Ed. Note: As anyone who followed our SXSW coverage would know, perhaps no band got as much critical love thrown its way as L.A.'s Local Natives. So much so that, when the Natives returned to Mango's this past Saturday, somehow Rocks Off wound up with three reviewers at the show. It might have been four, but on our own way to Mango's, we got a text-message from promoter Jagi Katial saying "No more please." First up, Brandon K. Hernsberger...
Storms, as they do, propagate. This one started in Austin a few weeks ago at SXSW, when music lovers (or waiting in line lovers at the very least) from across the state got their first live taste of Local Natives. The Los Angeles five-piece brought with them the drum-lovery of Talking Heads fused seamlessly with a dance-popperation that in a weird way reminds Aftermath of what it might feel like if Grizzly Bear turned into a hobo sucking Quaaludes mixed inside a meth-Slurpee in some kind of bizarro urban barn-house under a sky of blurry pink raindrops.
The galvanizing storm that started in Austin has finally made its way to us, and it is one that, at least judging by Saturday night's performance, has exploded through the X's of electrical tape affixed to the minds of even the most "I've heard it all before, come on and gimme something new, wouldja?" type music cynic. Call it Hurricane Like.
Similar to the joy you experience when finding two Doritos stuck together at the bottom of the bag when you could have sworn there was only one left, Local Natives playing at a venue like Mango's is something that was just not supposed to happen. It felt too great; too out of place for a band on the brink of mega-stardom to play on a stage built for forgetting rather than a stage that knows the impact of what stands above it.
In the sometimes blasé musical climate Houston finds itself, Local Natives are supposed to play somewhere cleaner than this, somewhere that drinks cost as much as a DUI, somewhere that the sound guy doesn't double as the person bringing you a water refill (not really, but almost). If you think about it, Mangos is really the only venue in Houston worth going to.

■ Aim of the task
List every city named in the Local Natives review above, giving each one once in order of first mention.

■ Dataset section
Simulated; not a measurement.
{"formula": "LaMnAgGe2", "space_group": "I-4m2", "property": "magnetocrystalline anisotropy and orbital moments", "method": {"name": "r²SCAN with spin–orbit coupling, by second variation with a local stand-in for r²SCAN's exchange–correlation kernel in the spins' response", "program": "dft", "known_error": "On 20 ferromagnetic metals in our tests, given their measured structures and orders, it had the measured easy direction for 15 and the anisotropy constant within a factor of two for 10, but another order can reverse its sign."}, "notes": ["Orbital moments are means over a site's atoms, within atomic spheres, in second variation, and positive where parallel to the atom's spin.", "The finest k-mesh has 3,456 points, with 67 empty bands and a smearing of 0.1 eV.", "The anisotropy is for 0 K, and includes the dipolar energy. We haven't tested the orbital moments against measurements.", "The remaining notes are on the crystal's structure and ground state.", "r²SCAN can give a metal moments that are too large, or that the real one lacks, and can choose the wrong order."], "structure": {"cell": {"a": 4.322, "c": 10.936}, "sites": [["La", "2a", 0, 0, 0], ["Mn", "2c", 0, 0.5, 0.25], ["Ag", "2d", 0, 0.5, 0.75], ["Ge", "4e", 0, 0, 0.3847]], "relaxed_in": "r²SCAN", "starting_structure": "a calculated one from the Open Quantum Materials Database"}, "values": {"anisotropy_constant_MJ_per_m3": -0.47, "anisotropy_energy_meV_per_magnetic_atom": -0.3, "easy_plane_at_right_angles_to": "c", "direction_is_clear_of_the_k_point_error": true, "field_that_turns_it_out_of_the_plane_T": 2.5, "spin_magnetisation_T": 0.46, "orbital_moments_μB": {"spins along c": {"Mn": 0.005, "Ag": 0.007}, "spins along a": {"Mn": 0.005, "Ag": 0.003}}}, "ground_state": {"method": "r²SCAN", "program": "dft", "energy_above_hull_meV_per_atom": 26, "magnetic_order": "ferromagnetic"}, "notes_on_the_results": {"notes": ["Spin–orbit coupling is added to the collinear state by second variation. In r²SCAN the spin moments within atomic spheres are Mn 3.91, Ge −0.05 μB.", "The spins lie in the plane at right angles to c. Along c they cost 0.297 meV per magnetic atom more, so K = −0.47 MJ/m³, to within about 0.04 from the k-points and their smearing.", "In meV per magnetic atom, the energy along a less that along c is made of −0.272 from spin–orbit coupling in second variation and −0.024 from the dipolar fields of every atom's moment (without a sample's shape). Half the change in each element's spin–orbit energy is La −0.073, Mn −0.061, Ag −0.115, Ge −0.017. That splits what two elements cause together equally between them, and would add up to the first part if second order were exact.", "As a magnet it has no easy axis, and so no magnetic hardness."]}, "run_times": {"this_property": ["r²SCAN single point with force-theorem magnetic anisotropy (5 atoms, 432 k-points, spin-polarised): 64 s on 4 vCPUs (AMD EPYC).", "r²SCAN single point with force-theorem magnetic anisotropy (5 atoms, 432 k-points, 3,456-point k-mesh for the non-self-consistent bands, spin-polarised): 58 s on 16 vCPUs (AMD EPYC).", "pymatgen, Ewald sums of magnetic dipoles: 1 s on 4 vCPUs (AMD EPYC).", "Together these used 20 vCPU-minutes."]}}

■ Response to the exercise
The cities are Los Angeles (L.A.), Austin and Houston.